Entry into a Material Definitive Agreement, Other Events, Financial Statements and


Item 1.01. Entry into a Material Definitive Agreement.

On July 17, 2013, Allstate Life Insurance Company ("Allstate"), an indirect wholly owned subsidiary of the Registrant, entered into a stock purchase agreement (the "Purchase Agreement") with Resolution Life Holdings, Inc. ("Resolution Life") and Resolution Life L.P. Pursuant to the terms of the Purchase Agreement, Resolution Life has agreed to acquire all of the shares of Allstate's wholly owned subsidiary, Lincoln Benefit Life Company ("Lincoln"), for cash equal to $600 million, subject to adjustment as specified in the Purchase Agreement.

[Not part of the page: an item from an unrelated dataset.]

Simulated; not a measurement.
{"formula": "Ca8Pd2Sn", "space_group": "C2/m", "property": "Mössbauer parameters", "of": {"nucleus": "119Sn"}, "method": {"name": "r²SCAN", "program": "dft", "known_error": "In our tests its isomer shifts missed 27 measured ones by 0.12 mm/s on average, and its splittings were typically a quarter off, and too large for tin(II)."}, "notes": ["The parameters are for atoms at rest. Velocities are for the γ ray of 23.87 keV. The splitting has the sign of eQVzz, for the excited level's tabulated quadrupole moment Q of −132 mb (Stone, IAEA, INDC(NDS)-0833, 2021).", "The isomer shift is against CaSnO₃ or SnO₂, from the density at the nucleus by a straight line that is fitted to the measured shifts of 27 sites. How well it ranks similar crystals hasn't been tested.", "Spin–orbit coupling is left out, which can move the gradients at and beside Sn. In our tests it moved some heavy elements' by next to nothing, and Bi's in Bi₂Se₃ by over half."], "structure": {"cell": {"a": 9.272, "b": 13.584, "c": 5.602, "beta": 103.86}, "sites": [["Ca", "4g", 0, 0.243, 0], ["Ca", "4i", 0.3754, 0, 0.1941], ["Ca", "8j", 0.1944, 0.1321, 0.5813], ["Pd", "4h", 0, 0.3167, 0.5], ["Sn", "2a", 0, 0, 0]], "relaxed_in": "r²SCAN", "starting_structure": "a calculated one from the Alexandria database"}, "values": {"sites": {"Sn": {"isomer_shift_mm_per_s": 1.87, "quadrupole_splitting_mm_per_s": -0.71, "Vzz_1e21_V_per_m2": 8.36, "asymmetry": 0.43, "Vzz_axis": "along c"}}}, "ground_state": {"method": "r²SCAN", "program": "dft", "energy_above_hull_meV_per_atom": 78, "magnetic_order": "none"}, "notes_on_the_results": {"notes": ["By Löwdin's projections, Sn's valence shell holds 1.51 s and 3.67 p electrons, of which the p orbital along the axis of Vzz holds 1.18 electrons, and the two across it 1.25 each on average. These counts move charge from anions to cations, so they compare only between sites with like neighbours, and to about 0.03 electron. In our tests an imbalance of under 0.2 electron followed the gradient poorly. In a few test crystals an s electron was worth about +3.6 mm/s of shift, and a p electron −0.4."]}, "run_times": {"this_property": ["r²SCAN single point with electric field gradients, 2 runs (11 atoms): 20 s (288 k-points) and 38 s (588 k-points) on 16 vCPUs (Intel Xeon).", "r²SCAN single point (11 atoms, 288 k-points): 26 s on 16 vCPUs (Intel Xeon).", "Together these used 22 vCPU-minutes."]}}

Pursuant to a reinsurance agreement, Allstate will continue to reinsure on a 100% coinsurance basis, life insurance policies sold through the Allstate agency channel, variable annuities previously retroceded by Allstate to insurance affiliates of Prudential Financial, Inc., and certain other annuity business. In addition, at the closing of the transactions, Allstate will enter into agreements to provide administrative and transition services to Resolution Life.

The Purchase Agreement contains customary representations and warranties as well as covenants by each of the parties. The representations and warranties in the Purchase Agreement are the product of negotiation among the parties to the Purchase Agreement and are for the sole benefit of such parties. Any inaccuracies of such representations and warranties are subject to waiver by such parties in accordance with the Purchase Agreement without notice or liability to any other person. In some instances, the representations and warranties in the Purchase Agreement may represent an allocation among the parties of risk associated with particular matters, and the assertions embodied in those representations and warranties are qualified by information disclosed by one party to the other in connection with the execution of the Purchase Agreement. Consequently, persons other than the parties to the Purchase Agreement may not rely upon the representations and warranties in the Purchase Agreement as characterizations of actual facts or circumstances as of the date of the Purchase Agreement or as of any other date. Each of Allstate and Resolution Life has agreed to indemnify the other for breaches or inaccuracies of its representations, warranties, and covenants as well as for certain other specified matters.

The transaction is expected to close in the fourth quarter of 2013. Completion of the transaction is subject to receipt of insurance regulatory approvals and satisfaction of other customary closing conditions.

The above description of the Purchase Agreement and the agreed forms of the related agreements does not purport to be complete and is qualified in its entirety by reference to the full text of the Purchase Agreement and such forms of related agreements filed herewith as Exhibit 10.1.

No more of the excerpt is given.